──────── Source document ────────
Is there any equivalent statement for python?

Not really. In Python, an assignment is a statement, whereas in C it is an expression. The condition in the if statement must be an expression in both languages.

In Python the assignment in the if condition is forbidden so you end up with a syntax error, this design decision was done to protect against error like this:

in C you can easily do:

if (a = 1) {
  ...
}

while you mean:

if (a == 1) {
 ...
}

Until today, I believe the answer was no.

I thought that to be unfortunate, so I wrote a little Python module, which I call let , which allows you to do this kind of thing.

Install it like this:

pip install let

I believe the following will accomplish what you're looking for:

from let import let

if let(a = foo()):
    print(a)

I dropped the > 0 from your answer, making the assumption that foo will either return 0 or a positive integer. If I'm incorrect and you really do want to check if the return value is greater than 0, then this works too:

if let(a = foo()) > 0:
    print(a)
────────
### What is required
Answer these questions from the Python assignment discussion:
1. In Python, is an assignment a statement or an expression?
2. What command installs the let module?
3. What assumption about foo allowed the > 0 to be dropped?
──────── Data excerpts ────────
Relaxed structures: Cs2KIrF6

Films of Cs2KIrF6 with (110) faces were cut to different thicknesses. Each has the bulk's composition, and bare surfaces. Indices refer to the conventional cell of the ordered crystal (Fm-3m). The in-plane lattice was held at the bulk's, and all atoms relaxed.

Cs2KIrF6 (Fm-3m), relaxed in PBEsol (our DFT code):
{"group": "Fm-3m", "cell": {"a": 9.053}, "sites": [["Cs", "8c", 0.25, 0.25, 0.25], ["F", "24e", 0, 0, 0.2778], ["Ir", "4b", 0, 0, 0.5], ["K", "4a", 0, 0, 0]]}

Cs2KIrF6 (Fm-3m), relaxed in r2SCAN+SOC (our DFT code):
{"group": "Fm-3m", "cell": {"a": 9.109}, "sites": [["Cs", "8c", 0.25, 0.25, 0.25], ["F", "24e", 0, 0, 0.2779], ["Ir", "4b", 0, 0, 0.5], ["K", "4a", 0, 0, 0]]}

Cs2KIrF6 (Fm-3m), relaxed in BLYP (SIESTA):
{"group": "Fm-3m", "cell": {"a": 9.332}, "sites": [["Cs", "8c", 0.25, 0.25, 0.25], ["F", "24e", 0, 0, 0.2786], ["Ir", "4b", 0, 0, 0.5], ["K", "4a", 0, 0, 0]]}

The (110) surface of Cs2KIrF6 (Fm-3m), 6.4 Å film, relaxed in HSE06 (our DFT code):
20
Lattice="6.4903 0 0 0 9.1786 0 0 0 19.045" pbc="T T F"
F 1.806 0 6.822
F 4.684 0 6.822
K 3.245 4.589 7.713
Cs 0 2.012 7.934
Cs 0 7.167 7.934
Ir 3.245 0 8.188
F 3.245 2.027 8.161
F 3.245 7.152 8.161
F 1.437 4.589 9.404
F 5.053 4.589 9.404
F 1.808 0 9.641
F 4.682 0 9.641
F 0 2.563 10.884
Ir 0 4.589 10.857
F 0 6.616 10.884
Cs 3.245 2.577 11.111
Cs 3.245 6.601 11.111
K 0 0 11.332
F 1.439 4.589 12.223
F 5.052 4.589 12.223

The (110) surface of Cs2KIrF6 (Fm-3m), 6.4 Å film, relaxed in PBEsol (our DFT code):
20
Lattice="6.4011 0 0 0 9.0526 0 0 0 19.045" pbc="T T F"
F 1.771 0 6.831
F 4.63 0 6.831
K 3.201 4.526 7.673
Cs 0 1.97 8.005
Cs 0 7.083 8.005
Ir 3.201 0 8.207
F 3.201 2.025 8.162
F 3.201 7.028 8.162
F 1.44 4.526 9.382
F 4.961 4.526 9.382
F 1.761 0 9.663
F 4.64 0 9.663
Ir 0 4.526 10.838
F 0 2.502 10.883
F 0 6.551 10.883
Cs 3.201 2.556 11.04
Cs 3.201 6.496 11.04
K 0 0 11.372
F 1.43 4.526 12.214
F 4.971 4.526 12.214

The (110) surface of Cs2KIrF6 (Fm-3m), 6.4 Å film, relaxed in r2SCAN (our DFT code):
20
Lattice="6.4345 0 0 0 9.0997 0 0 0 19.045" pbc="T T F"
F 1.783 0 6.807
F 4.651 0 6.807
K 3.217 4.55 7.669
Cs 0 2.002 7.981
Cs 0 7.097 7.981
F 3.217 2.033 8.145
F 3.217 7.066 8.145
Ir 3.217 0 8.184
F 1.446 4.55 9.398
F 4.988 4.55 9.398
F 1.771 0 9.647
F 4.664 0 9.647
F 0 2.516 10.9
Ir 0 4.55 10.861
F 0 6.583 10.9
Cs 3.217 2.548 11.064
Cs 3.217 6.552 11.064
K 0 0 11.376
F 1.434 4.55 12.238
F 5 4.55 12.238

The (110) surface of Cs2KIrF6 (Fm-3m), 6.4 Å film, relaxed in r2SCAN+SOC (our DFT code):
20
Lattice="6.4411 0 0 0 9.1091 0 0 0 19.045" pbc="T T F"
F 1.78 0 6.806
F 4.661 0 6.806
K 3.221 4.555 7.667
Cs 0 2.004 7.98
Cs 0 7.105 7.98
F 3.221 2.039 8.144
F 3.221 7.07 8.144
Ir 3.221 0 8.183
F 1.449 4.555 9.396
F 4.992 4.555 9.396
F 1.771 0 9.649
F 4.67 0 9.649
F 0 2.516 10.901
Ir 0 4.555 10.862
F 0 6.593 10.901
Cs 3.221 2.551 11.065
Cs 3.221 6.558 11.065
K 0 0 11.378
F 1.441 4.555 12.239
F 5 4.555 12.239

The (110) surface of Cs2KIrF6 (Fm-3m), 6.4 Å film, relaxed in BLYP (SIESTA):
20
Lattice="6.598 0 0 0 9.3309 0 0 0 19.045" pbc="T T F"
F 1.815 0 6.787
F 4.783 0 6.787
K 3.299 4.665 7.677
Cs 0 2.061 7.909
Cs 0 7.27 7.909
F 3.299 2.082 8.149
F 3.299 7.249 8.149
Ir 3.299 0 8.174
F 1.479 4.665 9.377
F 5.119 4.665 9.377
F 1.82 0 9.668
F 4.778 0 9.668
F 0 2.583 10.896
Ir 0 4.665 10.871
F 0 6.748 10.896
Cs 3.299 2.604 11.136
Cs 3.299 6.726 11.136
K 0 0 11.368
F 1.484 4.665 12.258
F 5.113 4.665 12.258

The (110) surface of Cs2KIrF6 (Fm-3m), 9.6 Å film, relaxed in HSE06 (our DFT code):
30
Lattice="6.4903 0 0 0 9.1786 0 0 0 22.2456" pbc="T T F"
F 1.77 0 6.615
F 4.72 0 6.615
Cs 0 2.001 7.801
Cs 0 7.178 7.801
Ir 3.245 0 7.945
F 3.245 2.029 7.962
K 3.245 4.589 7.974
F 3.245 7.149 7.962
F 1.774 0 9.347
F 4.716 0 9.347
F 1.388 4.589 9.657
F 5.102 4.589 9.657
K 0 0 11.123
Cs 3.245 2.243 11.123
F 0 2.579 11.123
Ir 0 4.589 11.123
F 0 6.6 11.123
Cs 3.245 6.935 11.123
F 1.388 4.589 12.588
F 5.102 4.589 12.588
F 1.774 0 12.898
F 4.716 0 12.898
Ir 3.245 0 14.301
F 3.245 2.029 14.284
K 3.245 4.589 14.271
F 3.245 7.149 14.284
Cs 0 2.001 14.444
Cs 0 7.178 14.444
F 1.77 0 15.631
F 4.72 0 15.631

The (110) surface of Cs2KIrF6 (Fm-3m), 9.6 Å film, relaxed in PBEsol (our DFT code):
30
Lattice="6.4011 0 0 0 9.0526 0 0 0 22.2456" pbc="T T F"
F 1.721 0 6.661
F 4.68 0 6.661
Cs 0 1.972 7.892
Cs 0 7.081 7.892
Ir 3.201 0 7.988
F 3.201 2.026 8.002
K 3.201 4.526 7.97
F 3.201 7.027 8.002
F 1.727 0 9.386
F 4.674 0 9.386
F 1.377 4.526 9.648
F 5.024 4.526 9.648
K 0 0 11.123
Cs 3.201 2.22 11.123
F 0 2.517 11.123
Ir 0 4.526 11.123
F 0 6.536 11.123
Cs 3.201 6.833 11.123
F 1.377 4.526 12.598
F 5.024 4.526 12.598
F 1.727 0 12.859
F 4.674 0 12.859
F 3.201 2.026 14.244
F 3.201 7.027 14.244
Ir 3.201 0 14.257
K 3.201 4.526 14.276
Cs 0 1.972 14.354
Cs 0 7.081 14.354
F 1.721 0 15.585
F 4.68 0 15.585

The (110) surface of Cs2KIrF6 (Fm-3m), 9.6 Å film, relaxed in r2SCAN (our DFT code):
30
Lattice="6.4345 0 0 0 9.0997 0 0 0 22.2456" pbc="T T F"
F 1.734 0 6.64
F 4.701 0 6.64
Cs 0 2.008 7.886
K 3.217 4.55 7.939
Cs 0 7.092 7.886
Ir 3.217 0 7.97
F 3.217 2.035 7.988
F 3.217 7.065 7.988
F 1.743 0 9.379
F 4.691 0 9.379
F 1.387 4.55 9.645
F 5.048 4.55 9.645
K 0 0 11.123
Cs 3.217 2.237 11.123
F 0 2.533 11.123
Ir 0 4.55 11.123
F 0 6.566 11.123
Cs 3.217 6.863 11.123
F 1.387 4.55 12.601
F 5.048 4.55 12.601
F 1.743 0 12.866
F 4.691 0 12.866
Ir 3.217 0 14.276
F 3.217 2.035 14.257
K 3.217 4.55 14.307
F 3.217 7.065 14.257
Cs 0 2.008 14.359
Cs 0 7.092 14.359
F 1.734 0 15.606
F 4.701 0 15.606

The (110) surface of Cs2KIrF6 (Fm-3m), 9.6 Å film, relaxed in r2SCAN+SOC (our DFT code):
30
Lattice="6.4411 0 0 0 9.1091 0 0 0 22.2456" pbc="T T F"
F 1.732 0 6.636
F 4.709 0 6.636
Cs 0 2.009 7.885
K 3.221 4.555 7.935
Cs 0 7.1 7.885
Ir 3.221 0 7.966
F 3.221 2.04 7.986
F 3.221 7.069 7.986
F 1.745 0 9.379
F 4.696 0 9.379
F 1.391 4.555 9.642
F 5.05 4.555 9.642
K 0 0 11.123
Cs 3.221 2.24 11.123
F 0 2.534 11.123
Ir 0 4.555 11.123
F 0 6.575 11.123
Cs 3.221 6.869 11.123
F 1.391 4.555 12.604
F 5.05 4.555 12.604
F 1.745 0 12.866
F 4.696 0 12.866
Ir 3.221 0 14.28
F 3.221 2.04 14.259
K 3.221 4.555 14.311
F 3.221 7.069 14.259
Cs 0 2.009 14.361
Cs 0 7.1 14.361
F 1.732 0 15.609
F 4.709 0 15.609

The (110) surface of Cs2KIrF6 (Fm-3m), 9.6 Å film, relaxed in BLYP (SIESTA):
30
Lattice="6.598 0 0 0 9.3309 0 0 0 22.2456" pbc="T T F"
F 1.775 0 6.551
F 4.822 0 6.551
Cs 0 2.048 7.753
Cs 0 7.283 7.753
Ir 3.299 0 7.897
F 3.299 2.085 7.921
K 3.299 4.665 7.93
F 3.299 7.246 7.921
F 1.781 0 9.332
F 4.817 0 9.332
F 1.421 4.665 9.617
F 5.177 4.665 9.617
K 0 0 11.123
Cs 3.299 2.277 11.123
F 0 2.603 11.123
Ir 0 4.665 11.123
F 0 6.728 11.123
Cs 3.299 7.054 11.123
F 1.421 4.665 12.629
F 5.177 4.665 12.629
F 1.781 0 12.913
F 4.817 0 12.913
Ir 3.299 0 14.348
F 3.299 2.085 14.325
K 3.299 4.665 14.315
F 3.299 7.246 14.325
Cs 0 2.048 14.493
Cs 0 7.283 14.493
F 1.775 0 15.695
F 4.822 0 15.695

The (110) surface of Cs2KIrF6 (Fm-3m), 12.8 Å film, relaxed in HSE06 (our DFT code):
40
Lattice="6.4903 0 0 0 9.1786 0 0 0 25.4461" pbc="T T F"
F 1.781 0 6.673
F 4.709 0 6.673
Cs 0 2 7.849
K 3.245 4.589 7.833
Cs 0 7.178 7.849
Ir 3.245 0 8.011
F 3.245 2.027 8.014
F 3.245 7.152 8.014
F 1.776 0 9.425
F 4.715 0 9.425
F 1.4 4.589 9.508
F 5.09 4.589 9.508
F 0 2.577 10.977
Ir 0 4.589 10.958
F 0 6.602 10.977
Cs 3.245 2.263 11.089
Cs 3.245 6.916 11.089
K 0 0 11.251
F 1.41 4.589 12.393
F 5.08 4.589 12.393
F 1.835 0 13.053
F 4.655 0 13.053
K 3.245 4.589 14.195
Cs 0 2.327 14.357
Cs 0 6.852 14.357
Ir 3.245 0 14.488
F 3.245 2.013 14.469
F 3.245 7.166 14.469
F 1.845 0 15.938
F 4.645 0 15.938
F 1.47 4.589 16.021
F 5.021 4.589 16.021
F 0 2.562 17.432
Ir 0 4.589 17.435
F 0 6.616 17.432
K 0 0 17.613
Cs 3.245 2.589 17.598
Cs 3.245 6.59 17.598
F 1.464 4.589 18.774
F 5.026 4.589 18.774

The (110) surface of Cs2KIrF6 (Fm-3m), 12.8 Å film, relaxed in PBEsol (our DFT code):
40
Lattice="6.4011 0 0 0 9.0526 0 0 0 25.4461" pbc="T T F"
F 1.74 0 6.74
F 4.661 0 6.74
K 3.201 4.526 7.829
Cs 0 1.968 7.957
Cs 0 7.084 7.957
Ir 3.201 0 8.083
F 3.201 2.024 8.075
F 3.201 7.028 8.075
F 1.726 0 9.494
F 4.675 0 9.494
F 1.396 4.526 9.506
F 5.005 4.526 9.506
F 0 2.514 10.992
Ir 0 4.526 10.963
F 0 6.538 10.992
Cs 3.201 2.241 11.088
Cs 3.201 6.812 11.088
K 0 0 11.299
F 1.397 4.526 12.407
F 5.005 4.526 12.407
F 1.804 0 13.04
F 4.597 0 13.04
K 3.201 4.526 14.148
Cs 0 2.286 14.358
Cs 0 6.767 14.358
Ir 3.201 0 14.483
F 3.201 2.012 14.454
F 3.201 7.041 14.454
F 1.805 0 15.94
F 4.596 0 15.94
F 1.474 4.526 15.952
F 4.927 4.526 15.952
F 0 2.502 17.371
Ir 0 4.526 17.364
F 0 6.551 17.371
Cs 3.201 2.558 17.489
Cs 3.201 6.495 17.489
K 0 0 17.617
F 1.461 4.526 18.707
F 4.94 4.526 18.707

The (110) surface of Cs2KIrF6 (Fm-3m), 12.8 Å film, relaxed in r2SCAN (our DFT code):
40
Lattice="6.4345 0 0 0 9.0997 0 0 0 25.4461" pbc="T T F"
F 1.753 0 6.7
F 4.682 0 6.7
K 3.217 4.55 7.803
Cs 0 2.001 7.927
Cs 0 7.099 7.927
Ir 3.217 0 8.047
F 3.217 2.033 8.048
F 3.217 7.066 8.048
F 1.742 0 9.47
F 4.692 0 9.47
F 1.406 4.55 9.506
F 5.029 4.55 9.506
F 0 2.531 10.993
Ir 0 4.55 10.965
F 0 6.569 10.993
Cs 3.217 2.253 11.099
Cs 3.217 6.847 11.099
K 0 0 11.278
F 1.404 4.55 12.412
F 5.031 4.55 12.412
F 1.813 0 13.034
F 4.621 0 13.034
K 3.217 4.55 14.168
Cs 0 2.297 14.347
Cs 0 6.802 14.347
Ir 3.217 0 14.481
F 3.217 2.019 14.453
F 3.217 7.081 14.453
F 1.812 0 15.94
F 4.623 0 15.94
F 1.475 4.55 15.976
F 4.96 4.55 15.976
F 0 2.516 17.398
Ir 0 4.55 17.399
F 0 6.583 17.398
Cs 3.217 2.549 17.52
Cs 3.217 6.551 17.52
K 0 0 17.644
F 1.464 4.55 18.746
F 4.97 4.55 18.746

The (110) surface of Cs2KIrF6 (Fm-3m), 12.8 Å film, relaxed in r2SCAN+SOC (our DFT code):
40
Lattice="6.4411 0 0 0 9.1091 0 0 0 25.4461" pbc="T T F"
F 1.75 0 6.698
F 4.691 0 6.698
K 3.221 4.555 7.8
Cs 0 2.002 7.925
Cs 0 7.107 7.925
Ir 3.221 0 8.044
F 3.221 2.039 8.046
F 3.221 7.07 8.046
F 1.743 0 9.47
F 4.698 0 9.47
F 1.409 4.555 9.503
F 5.032 4.555 9.503
F 0 2.531 10.995
Ir 0 4.555 10.965
F 0 6.578 10.995
Cs 3.221 2.255 11.101
Cs 3.221 6.854 11.101
K 0 0 11.275
F 1.408 4.555 12.413
F 5.033 4.555 12.413
F 1.812 0 13.033
F 4.629 0 13.033
K 3.221 4.555 14.171
Cs 0 2.3 14.345
Cs 0 6.809 14.345
Ir 3.221 0 14.482
F 3.221 2.024 14.452
F 3.221 7.086 14.452
F 1.812 0 15.943
F 4.629 0 15.943
F 1.477 4.555 15.976
F 4.964 4.555 15.976
F 0 2.515 17.4
Ir 0 4.555 17.402
F 0 6.594 17.4
Cs 3.221 2.552 17.521
Cs 3.221 6.557 17.521
K 0 0 17.646
F 1.471 4.555 18.748
F 4.97 4.555 18.748

The (110) surface of Cs2KIrF6 (Fm-3m), 12.8 Å film, relaxed in BLYP (SIESTA):
40
Lattice="6.598 0 0 0 9.3309 0 0 0 25.4461" pbc="T T F"
F 1.791 0 6.583
F 4.807 0 6.583
Cs 0 2.045 7.774
K 3.299 4.665 7.753
Cs 0 7.286 7.774
Ir 3.299 0 7.943
F 3.299 2.083 7.951
F 3.299 7.248 7.951
F 1.785 0 9.396
F 4.813 0 9.396
F 1.431 4.665 9.429
F 5.167 4.665 9.429
F 0 2.599 10.943
Ir 0 4.665 10.923
F 0 6.731 10.943
Cs 3.299 2.301 11.06
Cs 3.299 7.03 11.06
K 0 0 11.239
F 1.445 4.665 12.397
F 5.153 4.665 12.397
F 1.854 0 13.049
F 4.744 0 13.049
K 3.299 4.665 14.208
Cs 0 2.365 14.386
Cs 0 6.966 14.386
Ir 3.299 0 14.523
F 3.299 2.066 14.504
F 3.299 7.265 14.504
F 1.868 0 16.017
F 4.73 0 16.017
F 1.514 4.665 16.05
F 5.084 4.665 16.05
F 0 2.582 17.495
Ir 0 4.665 17.503
F 0 6.749 17.495
K 0 0 17.693
Cs 3.299 2.62 17.672
Cs 3.299 6.711 17.672
F 1.508 4.665 18.863
F 5.09 4.665 18.863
────────
### Response area
1. A statement.
2. pip install let
3. That foo returns either 0 or a positive integer.